I tried to tug on a conversational thread by telling him that I wasn't a Londoner myself so wasn't at all familiar with the various train lines. I received an amicable, yet ultimately disinterested smile in return. It was time to cut the train chat unless I ran into Francis Bourgeois.

Turning an exchange of remarks into a full-blown conversation proved difficult (Julia Banim)

I hopped off at Farringdon and started in the opposite direction towards Shenfield. This time around, I looked out for curious things about my fellow passengers, hoping for a full-blown scuba diving suit or pack of historical reenactors.

Although I did spot a man with a striking resemblance to Colonel Sanders, I twigged this was unintentional and so settled on a thirty-something woman with a jazzy yoga bag patterned with little dogs.

I - figuratively - pounced on this, asking her where she got her bag from (Yogi Bags if you're interested). I was being genuine, and think it showed, as she looked sincerely pleased with the compliment.

We spoke for a couple of minutes about the importance of giving compliments when you mean them, and she even told me to have a good day when she got off.

The woman appeared pleased with the compliment I gave her (Julia Banim)

A couple in their late twenties settled into her place, and, buoyed up by my previous 'success', I instigated a moan about the rubbish WiFi. This led to a bit of back and forth about being northern in the big smoke which was pleasant enough.

Keen to shake up my approach, I switched to the Bakerloo line, wondering if I'd find a more sociable vibe elsewhere. Unfortunately, the screech of the older train was quite noisy, making it tricky to speak up in a way that felt natural and easy-going.

-------

◆ WHAT NEEDS TO BE DONE
Using the passage on talking to train passengers, answer these questions briefly.
1. At which station did the writer hop off before starting in the opposite direction towards Shenfield?
2. What pattern was on the woman's yoga bag?
3. To which line did the writer switch in order to shake up the approach?

◆ PROVIDED INFORMATION
-------

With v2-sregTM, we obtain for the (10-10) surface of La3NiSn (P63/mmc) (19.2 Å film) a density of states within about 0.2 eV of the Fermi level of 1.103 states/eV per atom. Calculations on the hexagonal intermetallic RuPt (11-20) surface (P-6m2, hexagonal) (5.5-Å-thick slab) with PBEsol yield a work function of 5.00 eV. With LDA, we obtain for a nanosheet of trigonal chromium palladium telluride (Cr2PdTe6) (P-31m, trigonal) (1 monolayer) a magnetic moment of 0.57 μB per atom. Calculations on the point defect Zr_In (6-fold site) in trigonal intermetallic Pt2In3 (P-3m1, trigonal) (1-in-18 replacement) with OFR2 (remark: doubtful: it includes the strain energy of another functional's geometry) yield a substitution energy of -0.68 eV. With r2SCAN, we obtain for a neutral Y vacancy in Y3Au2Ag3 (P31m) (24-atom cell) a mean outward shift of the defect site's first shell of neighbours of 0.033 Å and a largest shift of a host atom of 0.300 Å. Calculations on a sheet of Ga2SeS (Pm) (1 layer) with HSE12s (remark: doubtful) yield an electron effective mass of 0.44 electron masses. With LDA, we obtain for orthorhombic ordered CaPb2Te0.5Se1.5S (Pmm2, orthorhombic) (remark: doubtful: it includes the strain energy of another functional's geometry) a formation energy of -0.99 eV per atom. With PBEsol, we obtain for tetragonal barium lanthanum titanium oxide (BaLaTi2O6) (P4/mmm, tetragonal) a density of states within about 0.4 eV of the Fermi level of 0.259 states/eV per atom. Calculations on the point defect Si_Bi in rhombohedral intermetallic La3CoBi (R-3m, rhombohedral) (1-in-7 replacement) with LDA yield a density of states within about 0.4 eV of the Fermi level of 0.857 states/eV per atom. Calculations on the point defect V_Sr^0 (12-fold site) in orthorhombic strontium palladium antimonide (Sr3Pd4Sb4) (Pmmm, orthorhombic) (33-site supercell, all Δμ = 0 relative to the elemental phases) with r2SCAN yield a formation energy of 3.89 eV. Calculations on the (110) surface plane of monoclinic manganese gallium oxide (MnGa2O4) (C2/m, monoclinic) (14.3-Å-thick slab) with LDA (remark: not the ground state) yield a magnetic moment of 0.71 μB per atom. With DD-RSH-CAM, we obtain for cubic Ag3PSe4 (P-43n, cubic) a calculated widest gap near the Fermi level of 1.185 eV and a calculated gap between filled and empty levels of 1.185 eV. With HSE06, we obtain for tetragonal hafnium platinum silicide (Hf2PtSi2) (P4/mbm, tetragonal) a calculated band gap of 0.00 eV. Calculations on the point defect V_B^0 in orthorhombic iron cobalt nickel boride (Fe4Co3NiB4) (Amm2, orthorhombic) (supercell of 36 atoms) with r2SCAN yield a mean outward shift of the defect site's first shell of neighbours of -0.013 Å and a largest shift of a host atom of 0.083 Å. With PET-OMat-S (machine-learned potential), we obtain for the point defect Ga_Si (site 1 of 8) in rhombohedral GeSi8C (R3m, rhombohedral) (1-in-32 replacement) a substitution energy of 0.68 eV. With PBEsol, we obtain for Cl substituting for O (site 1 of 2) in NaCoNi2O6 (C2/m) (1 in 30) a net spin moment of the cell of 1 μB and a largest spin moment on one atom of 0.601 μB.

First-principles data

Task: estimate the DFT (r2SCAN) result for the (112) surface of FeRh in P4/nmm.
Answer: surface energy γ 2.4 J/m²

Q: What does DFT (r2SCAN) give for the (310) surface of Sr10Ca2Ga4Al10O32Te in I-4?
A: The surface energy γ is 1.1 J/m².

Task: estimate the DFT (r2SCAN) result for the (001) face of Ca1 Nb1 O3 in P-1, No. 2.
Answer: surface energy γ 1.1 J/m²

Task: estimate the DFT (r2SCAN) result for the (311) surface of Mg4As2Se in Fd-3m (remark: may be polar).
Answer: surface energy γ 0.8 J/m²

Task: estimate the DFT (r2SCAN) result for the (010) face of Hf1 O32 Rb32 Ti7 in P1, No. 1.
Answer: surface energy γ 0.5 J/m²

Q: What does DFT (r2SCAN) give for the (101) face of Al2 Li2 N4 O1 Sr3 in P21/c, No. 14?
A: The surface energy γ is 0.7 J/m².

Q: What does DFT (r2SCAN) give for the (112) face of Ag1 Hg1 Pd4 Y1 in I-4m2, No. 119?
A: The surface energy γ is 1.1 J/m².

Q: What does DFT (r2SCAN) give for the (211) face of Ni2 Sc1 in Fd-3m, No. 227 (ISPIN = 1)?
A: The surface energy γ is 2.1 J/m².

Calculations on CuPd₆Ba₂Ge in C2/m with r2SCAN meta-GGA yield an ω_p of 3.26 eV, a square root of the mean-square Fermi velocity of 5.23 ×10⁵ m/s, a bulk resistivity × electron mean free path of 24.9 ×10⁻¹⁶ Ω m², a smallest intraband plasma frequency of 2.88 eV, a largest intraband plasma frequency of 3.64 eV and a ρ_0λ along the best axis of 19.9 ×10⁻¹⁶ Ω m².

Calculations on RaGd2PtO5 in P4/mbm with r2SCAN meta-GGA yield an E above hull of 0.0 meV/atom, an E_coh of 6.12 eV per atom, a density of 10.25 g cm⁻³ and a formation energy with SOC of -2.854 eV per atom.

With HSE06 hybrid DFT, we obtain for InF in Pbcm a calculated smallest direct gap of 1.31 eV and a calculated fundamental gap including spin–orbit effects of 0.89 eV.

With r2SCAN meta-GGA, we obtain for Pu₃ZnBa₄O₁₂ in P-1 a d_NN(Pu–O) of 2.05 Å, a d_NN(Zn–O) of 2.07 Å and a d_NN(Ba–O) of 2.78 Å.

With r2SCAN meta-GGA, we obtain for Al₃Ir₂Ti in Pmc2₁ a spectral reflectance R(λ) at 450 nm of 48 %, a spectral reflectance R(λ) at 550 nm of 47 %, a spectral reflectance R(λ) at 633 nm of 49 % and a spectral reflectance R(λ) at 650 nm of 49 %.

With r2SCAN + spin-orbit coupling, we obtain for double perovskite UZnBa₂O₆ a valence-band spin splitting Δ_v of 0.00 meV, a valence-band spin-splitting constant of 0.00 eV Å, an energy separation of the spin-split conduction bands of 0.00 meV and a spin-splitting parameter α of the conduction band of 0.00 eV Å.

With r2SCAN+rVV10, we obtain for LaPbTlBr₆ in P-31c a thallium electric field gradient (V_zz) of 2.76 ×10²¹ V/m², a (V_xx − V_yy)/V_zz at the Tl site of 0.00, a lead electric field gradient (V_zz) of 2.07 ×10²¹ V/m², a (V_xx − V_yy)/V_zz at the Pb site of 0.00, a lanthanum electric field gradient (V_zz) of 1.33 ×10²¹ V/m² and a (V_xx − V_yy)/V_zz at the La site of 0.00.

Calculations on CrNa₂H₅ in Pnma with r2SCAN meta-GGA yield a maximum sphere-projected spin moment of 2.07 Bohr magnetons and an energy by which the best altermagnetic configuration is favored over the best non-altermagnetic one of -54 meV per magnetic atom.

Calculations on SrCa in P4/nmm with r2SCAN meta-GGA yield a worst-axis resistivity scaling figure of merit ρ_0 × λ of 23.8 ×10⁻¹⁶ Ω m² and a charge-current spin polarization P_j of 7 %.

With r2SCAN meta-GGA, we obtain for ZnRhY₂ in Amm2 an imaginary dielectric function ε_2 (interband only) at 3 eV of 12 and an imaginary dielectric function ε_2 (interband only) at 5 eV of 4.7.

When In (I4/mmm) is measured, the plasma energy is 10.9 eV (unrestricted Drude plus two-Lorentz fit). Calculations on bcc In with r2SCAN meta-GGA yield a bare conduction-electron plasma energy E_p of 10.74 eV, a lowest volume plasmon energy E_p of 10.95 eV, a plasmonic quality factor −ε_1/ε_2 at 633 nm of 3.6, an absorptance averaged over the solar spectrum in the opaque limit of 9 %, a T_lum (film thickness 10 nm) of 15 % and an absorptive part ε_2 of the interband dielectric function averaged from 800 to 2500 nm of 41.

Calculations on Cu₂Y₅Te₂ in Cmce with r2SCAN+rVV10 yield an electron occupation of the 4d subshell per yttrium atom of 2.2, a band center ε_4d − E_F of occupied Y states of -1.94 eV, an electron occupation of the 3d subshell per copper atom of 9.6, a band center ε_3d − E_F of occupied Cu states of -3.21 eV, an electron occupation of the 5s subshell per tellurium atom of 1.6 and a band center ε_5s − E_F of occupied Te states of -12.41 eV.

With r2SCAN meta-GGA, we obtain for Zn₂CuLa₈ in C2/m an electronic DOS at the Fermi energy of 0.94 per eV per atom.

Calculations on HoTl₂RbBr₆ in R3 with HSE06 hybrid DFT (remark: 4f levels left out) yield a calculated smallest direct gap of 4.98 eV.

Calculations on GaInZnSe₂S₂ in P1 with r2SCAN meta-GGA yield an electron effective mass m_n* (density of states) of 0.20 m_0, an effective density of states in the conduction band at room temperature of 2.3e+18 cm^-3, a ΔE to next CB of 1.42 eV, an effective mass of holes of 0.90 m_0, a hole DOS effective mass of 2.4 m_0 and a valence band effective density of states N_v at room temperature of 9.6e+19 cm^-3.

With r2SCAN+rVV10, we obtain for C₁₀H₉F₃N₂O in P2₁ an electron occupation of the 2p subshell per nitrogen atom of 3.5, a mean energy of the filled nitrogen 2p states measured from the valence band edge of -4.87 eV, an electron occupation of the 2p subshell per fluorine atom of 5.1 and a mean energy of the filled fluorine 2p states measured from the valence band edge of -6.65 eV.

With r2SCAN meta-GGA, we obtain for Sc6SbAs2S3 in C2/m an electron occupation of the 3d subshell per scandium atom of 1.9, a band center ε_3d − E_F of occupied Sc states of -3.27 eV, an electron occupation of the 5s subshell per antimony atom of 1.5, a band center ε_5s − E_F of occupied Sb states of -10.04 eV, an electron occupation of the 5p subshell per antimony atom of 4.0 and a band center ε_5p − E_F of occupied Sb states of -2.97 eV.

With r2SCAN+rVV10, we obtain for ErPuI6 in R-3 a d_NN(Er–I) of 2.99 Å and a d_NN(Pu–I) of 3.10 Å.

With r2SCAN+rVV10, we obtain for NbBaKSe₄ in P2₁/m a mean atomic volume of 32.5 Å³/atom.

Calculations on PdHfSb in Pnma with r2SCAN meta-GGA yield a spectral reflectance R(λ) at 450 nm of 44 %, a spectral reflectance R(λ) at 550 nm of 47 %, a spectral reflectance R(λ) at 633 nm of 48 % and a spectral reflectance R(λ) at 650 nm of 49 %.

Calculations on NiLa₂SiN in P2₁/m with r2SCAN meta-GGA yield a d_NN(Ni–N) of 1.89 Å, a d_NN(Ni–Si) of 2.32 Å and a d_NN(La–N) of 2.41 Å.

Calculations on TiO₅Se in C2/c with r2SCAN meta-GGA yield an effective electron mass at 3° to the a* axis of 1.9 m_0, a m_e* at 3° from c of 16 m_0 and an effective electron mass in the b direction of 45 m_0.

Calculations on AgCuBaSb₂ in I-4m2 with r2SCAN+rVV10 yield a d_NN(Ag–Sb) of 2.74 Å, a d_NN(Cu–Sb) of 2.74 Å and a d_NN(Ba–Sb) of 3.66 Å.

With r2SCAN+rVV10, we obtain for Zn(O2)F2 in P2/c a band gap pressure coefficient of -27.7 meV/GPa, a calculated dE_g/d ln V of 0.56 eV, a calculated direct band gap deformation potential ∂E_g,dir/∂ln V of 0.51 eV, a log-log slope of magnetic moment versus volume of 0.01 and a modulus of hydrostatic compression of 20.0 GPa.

-------

◆ RESULT FOR THIS TASK
1. Farringdon
2. Little dogs
3. The Bakerloo line